### What to do
Lines from the beginning of the entries up to and including the one with "1.899 eV | - |" must be duplicated word for word; leave out all others.
*** Begin section ***
| formula | space group | case | functional | remark | result | expt. |
|---|---|---|---|---|---|---|
| trigonal zinc silicon nitride (ZnSiN2) | P3m1, #156 | under uniaxial strain of -1% in the [0001] direction | GGA-PBEsol | - | lattice parameter along the a axis 3.050 Å; unit-cell edge length c 5.158 Å; D_calc 4.853 g cm⁻³; average nearest-neighbor distance 1.778 Å; shortest bond length from Si to its first coordination sphere 1.652 Å; d_max from Si to its first coordination shell 1.652 Å | - |
| trigonal S2SeSn3 | P-3m1, #164 | - | r²SCAN | - | elastic stiffness constant C44 48.24 GPa; Poisson's ratio (Hill) 0.261; polycrystalline longitudinal elastic wave velocity vl 4.269 km s⁻¹; polycrystalline transverse sound velocity 2.427 km s⁻¹; Debye temperature (elastic) 273.3 K | - |
| TiNb3Co8 | P-4m2 | -1.5% biaxial strain in the (001) plane | MACE-MPA-0 (machine-learned potential) | - | mean atomic volume 12.6 Å³/atom | - |
| MgB2Cl8 | P-3m1 | - | HSE06 | - | theoretical band gap 4.90 eV | - |
| cubic Co4MoTa | F-43m, #216 | - | PET-OMat-S (machine-learned potential) | - | bulk modulus 214 GPa | - |
| tetragonal Ga6N8SiZn | P-42m, #111 | +2.4% shear, axes [110] and [001] | GGA-PBEsol | - | theoretical band gap 1.66 eV | - |
| Li2AgF4 | Cmmm | - | SevenNet-0 (machine-learned potential) | without LO-TO splitting | maximum zone-center phonon frequency (no LO-TO splitting) 399 cm^-1 | - |
| MnP-type iron arsenide | Pnma, #62 | - | MACE-MPA-0 (machine-learned potential) | - | mean atomic volume 13.2 Å³/atom | volume 13.82 Å³/atom (diffraction) |
| tetragonal CuNi2 | I4/mmm, #139 | under biaxial strain of +2% in the (001) plane, other dimensions fixed | GGA-PBEsol | - | net spin moment 0.32 Bohr magnetons per atom | - |
| tetragonal AgAuHgSe4Si | I-4, #82 | - | PET-OMAD-S (machine-learned potential) | without LO-TO splitting | maximum zone-center phonon frequency (no LO-TO splitting) 383 cm^-1 | - |
| orthorhombic AsBrCaMg | Pmm2, #25 | with the lattice vectors of CaMgAsI | HSE06 | - | theoretical smallest direct gap 1.899 eV | - |
| orthorhombic Br8PdPt | Imm2, #44 | - | PET-MAD-S 1.6 (machine-learned potential) | without LO-TO splitting | maximum zone-center phonon frequency (no LO-TO splitting) 252 cm^-1 | - |
| trigonal AlGaN2 | P3m1, #156 | biaxially strained by +1.2% in the (0001) plane | MACE-MPA-0+D3(BJ) (machine-learned potential) | - | E_strain 4.155 meV atom⁻¹; direction-averaged in-plane stress σip (positive for tension) 4.973 GPa | - |
| lonsdaleite (carbon) | P63/mmc, #194 | under biaxial strain of -4.5% in the (10-10) plane, other dimensions fixed | GW (G0W0@LDA) | - | theoretical smallest direct gap 5.854 eV | unstrained C (diamond, Fd-3m): smallest direct gap 7.5 eV (approximate) |
| rhombohedral Al3InO6 | R3, #146 | biaxially strained by +2% in the (0001) plane | HSE06@PBE | - | theoretical smallest direct gap 5.150 eV | - |
| HgZnS2 | Cm | +0.8% biaxial strain in the (001) plane | Stillinger-Weber (force field) | - | mean atomic volume 22.5 Å³/atom | - |
| hexagonal Ni6TaW | P-6m2, #187 | biaxially strained by -1.6% in the (0001) plane | r²SCAN | - | lattice parameter along the a axis 4.974 Å; unit-cell edge length c 4.320 Å; D_calc 12.86 g cm⁻³; average nearest-neighbor distance 2.466 Å; shortest bond length from Ni to its first coordination sphere 2.437 Å; d_max from Ni to its first coordination shell 2.610 Å | - |
| Hf2ZrSnO8 | Pmm2 | - | MACE-MPA-0 (machine-learned potential) | - | mean atomic volume 11.5 Å³/atom | - |
| tetragonal C5Si4Sn | I-4m2, #119 | - | GGA-PBEsol | - | lowest optical phonon frequency at Γ (imaginary shown as negative) 139.6 cm^-1 | - |
| MoS2SeTeW | - | 2D form, uniaxial strain of -0.8% parallel to the shortest primitive vector | Stillinger-Weber (force field) | - | E_strain 0.593 meV atom⁻¹; uniaxial stress as force per unit width (positive for tension) -0.764 N/m | - |
| fluorite-type SrCl2 | Fm-3m | - | GGA-PBE | without LO-TO splitting | maximum zone-center phonon frequency (no LO-TO splitting) 171 cm^-1 | - |
| Cl2InSe2Y | - | 2D form, with the lattice vectors of YInTe2Cl2 | HSE06@PBE | - | theoretical band gap 3.27 eV | - |
| cubic BaPPt | P213, #198 | under uniaxial strain of -3% in the [111] direction | GGA-PBEsol | - | near-Fermi-level density of states (DOS, window half-width ≈ 0.4 eV) 0.405 states/eV per atom; E_strain 7.054 meV atom⁻¹; longitudinal stress in uniaxial tension (+) or compression (−) -3.151 GPa | - |
| tetragonal B2NP | P-4m2, #115 | - | GGA-PBEsol | - | enthalpy of formation -0.52 eV per atom | - |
*** End section ***
### Response area
| formula | space group | case | functional | remark | result | expt. |
|---|---|---|---|---|---|---|
| trigonal zinc silicon nitride (ZnSiN2) | P3m1, #156 | under uniaxial strain of -1% in the [0001] direction | GGA-PBEsol | - | lattice parameter along the a axis 3.050 Å; unit-cell edge length c 5.158 Å; D_calc 4.853 g cm⁻³; average nearest-neighbor distance 1.778 Å; shortest bond length from Si to its first coordination sphere 1.652 Å; d_max from Si to its first coordination shell 1.652 Å | - |
| trigonal S2SeSn3 | P-3m1, #164 | - | r²SCAN | - | elastic stiffness constant C44 48.24 GPa; Poisson's ratio (Hill) 0.261; polycrystalline longitudinal elastic wave velocity vl 4.269 km s⁻¹; polycrystalline transverse sound velocity 2.427 km s⁻¹; Debye temperature (elastic) 273.3 K | - |
| TiNb3Co8 | P-4m2 | -1.5% biaxial strain in the (001) plane | MACE-MPA-0 (machine-learned potential) | - | mean atomic volume 12.6 Å³/atom | - |
| MgB2Cl8 | P-3m1 | - | HSE06 | - | theoretical band gap 4.90 eV | - |
| cubic Co4MoTa | F-43m, #216 | - | PET-OMat-S (machine-learned potential) | - | bulk modulus 214 GPa | - |
| tetragonal Ga6N8SiZn | P-42m, #111 | +2.4% shear, axes [110] and [001] | GGA-PBEsol | - | theoretical band gap 1.66 eV | - |
| Li2AgF4 | Cmmm | - | SevenNet-0 (machine-learned potential) | without LO-TO splitting | maximum zone-center phonon frequency (no LO-TO splitting) 399 cm^-1 | - |
| MnP-type iron arsenide | Pnma, #62 | - | MACE-MPA-0 (machine-learned potential) | - | mean atomic volume 13.2 Å³/atom | volume 13.82 Å³/atom (diffraction) |
| tetragonal CuNi2 | I4/mmm, #139 | under biaxial strain of +2% in the (001) plane, other dimensions fixed | GGA-PBEsol | - | net spin moment 0.32 Bohr magnetons per atom | - |
| tetragonal AgAuHgSe4Si | I-4, #82 | - | PET-OMAD-S (machine-learned potential) | without LO-TO splitting | maximum zone-center phonon frequency (no LO-TO splitting) 383 cm^-1 | - |
| orthorhombic AsBrCaMg | Pmm2, #25 | with the lattice vectors of CaMgAsI | HSE06 | - | theoretical smallest direct gap 1.899 eV | - |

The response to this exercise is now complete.